Mapping this to the Q-learning equation:

Q-table: self.Q[(state, action)] represents $Q(s,a)$.
Action space: self.actions is the set of possible actions $\mathcal{A}$.
Greedy action: max_action(state) computes $\arg\max_a Q(s,a)$.
ε-greedy policy: choose_action:
- With probability ε, pick a random action (exploration).
- Otherwise, pick the greedy action (exploitation).
Annealing ε: epsilon_decrement slowly reduces ε from 1.0 down to eps_min, shifting from exploration to exploitation.
Learning step: learn:
- a_max = self.max_action(state_) computes $\arg\max_{a'} Q(s_{t+1}, a')$.
- q_next = reward + self.gamma * self.Q[(state_, a_max)] computes the target $R_{t+1} + \gamma \max_{a'} Q(s_{t+1}, a')$.
- self.Q[(state, action)] += self.alpha * (q_next - self.Q[(state, action)]) applies the Q-learning update.

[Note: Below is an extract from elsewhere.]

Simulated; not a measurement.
{"formula": "BeSeO3·H2O", "space_group": "P2_12_12_1", "property": "electric field gradients and quadrupole couplings", "method": {"name": "r²SCAN", "program": "dft", "known_error": "In our tests on 74 crystals, 83 quadrupole couplings of various elements lay typically 10% from the measured ones, and within 25% four times in five, though small ones can be far off."}, "notes": ["The gradients are for atoms at rest. Vzz is the tensor's principal value of largest size. A coupling is the size of eQVzz/h, for the isotope's tabulated quadrupole moment Q (Stone, IAEA, INDC(NDS)-0833, 2021). A site's number counts its element's sites in the structure's order.", "Our tests had no ²H. Where water or a CH₃, NH₃ or NH₄ group turns, a measured coupling is an average, and can be far smaller.", "The remaining notes are on the crystal's structure and ground state.", "The gap in r²SCAN is typically 20 to 30% too narrow, by our tests."], "structure": {"cell": {"a": 5.593, "b": 7.524, "c": 7.819}, "sites": [["Be", "4a", 0.114, 0.2383, 0.2323], ["H", "4a", 0.1325, 0.5918, 0.5588], ["H", "4a", 0.2269, 0.5381, 0.1845], ["Se", "4a", 0.2077, 0.0842, 0.5764], ["O", "4a", 0.091, 0.0874, 0.0836], ["O", "4a", 0.1614, 0.767, 0.2117], ["O", "4a", 0.21, 0.8302, 0.8841], ["O", "4a", 0.2336, 0.4152, 0.142]], "relaxed_in": "r²SCAN", "starting_structure": "a calculated one from the Materials Project"}, "values": {"sites": {"Be": {"Vzz_1e21_V_per_m2": 0.075, "asymmetry": 0.49, "isotope": "9Be", "quadrupole_coupling_size_MHz": 0.096, "highest_NQR_line_MHz": 0.05}, "H1": {"Vzz_1e21_V_per_m2": 2.89, "asymmetry": 0.18, "isotope": "2H", "quadrupole_coupling_size_MHz": 0.2, "highest_NQR_line_MHz": 0.159}, "H2": {"Vzz_1e21_V_per_m2": 3.27, "asymmetry": 0.15, "isotope": "2H", "quadrupole_coupling_size_MHz": 0.226, "highest_NQR_line_MHz": 0.178}, "Se": {"Vzz_1e21_V_per_m2": -36.8, "asymmetry": 0.11}, "O1": {"Vzz_1e21_V_per_m2": 13.7, "asymmetry": 0.32, "Vzz_axis": "towards a neighbouring Se", "isotope": "17O", "quadrupole_coupling_size_MHz": 8.5, "highest_NQR_line_MHz": 2.5}, "O2": {"Vzz_1e21_V_per_m2": 13.8, "asymmetry": 0.23, "Vzz_axis": "towards a neighbouring Se", "isotope": "17O", "quadrupole_coupling_size_MHz": 8.55, "highest_NQR_line_MHz": 2.54}, "O3": {"Vzz_1e21_V_per_m2": 14.2, "asymmetry": 0.12, "Vzz_axis": "towards a neighbouring Se", "isotope": "17O", "quadrupole_coupling_size_MHz": 8.77, "highest_NQR_line_MHz": 2.63}, "O4": {"Vzz_1e21_V_per_m2": -14.2, "asymmetry": 0.56, "Vzz_axis": "at 88° to the line to its nearest atom, an H", "isotope": "17O", "quadrupole_coupling_size_MHz": 8.82, "highest_NQR_line_MHz": 2.51}}}, "ground_state": {"method": "r²SCAN", "program": "dft", "energy_above_hull_meV_per_atom": 0, "magnetic_order": "none"}, "notes_on_the_results": {"notes": ["By Löwdin's projections, O2's p orbital along the axis of Vzz holds 1.40 electrons, and the two across it 1.80 each on average; O3's p orbital along the axis of Vzz holds 1.39 electrons, and the two across it 1.80 each on average; O4's p orbital along the axis of Vzz holds 1.92 electrons, and the two across it 1.55 each on average. These counts move charge from anions to cations, so they compare only between sites with like neighbours, and to about 0.03 electron. In our tests such counts followed large changes of a gradient, but not always those of about 10%."]}, "run_times": {"this_property": ["r²SCAN single point with electric field gradients (32 atoms, 120 k-points): 10 s on 16 vCPUs (AMD EPYC).", "r²SCAN single point (32 atoms, 120 k-points): 16 s on 16 vCPUs (AMD EPYC).", "Together these used 6.9 vCPU-minutes."]}}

If we wanted this to implement SARSA instead, the only conceptual change would be in learn: we would pass the actual next action $a_{t+1}$ into learn and update toward $R_{t+1} + \gamma Q(s_{t+1}, a_{t+1})$ instead of using $\max_{a'} Q(s_{t+1}, a')$. This is the learning curve of the cartpole environment showing the score as a function of episodes: Q-learning CartPole Learning Curve

Summary

Monte Carlo methods learn only after full episodes; TD methods learn every time step.
SARSA is an on-policy TD control algorithm: $$Q(s_t,a_t) \leftarrow Q(s_t,a_t) + \alpha [R_{t+1} + \gamma Q(s_{t+1},a_{t+1}) - Q(s_t,a_t)].$$
Q-learning is an off-policy TD control algorithm and an “optimistic” variant: $$Q(s_t,a_t) \leftarrow Q(s_t,a_t) + \alpha [R_{t+1} + \gamma \max_{a'}Q(s_{t+1},a') - Q(s_t,a_t)].$$
Tabular Q-learning requires discrete states; we used a digitizer to approximate CartPole’s continuous dynamics with a finite MDP.
The Q-learning update is implemented in Agent.learn, directly matching the mathematical form.

From here, the natural next step is to replace the Q-table with a function approximator (e.g., a neural network), leading to Deep Q-Networks (DQN) and beyond.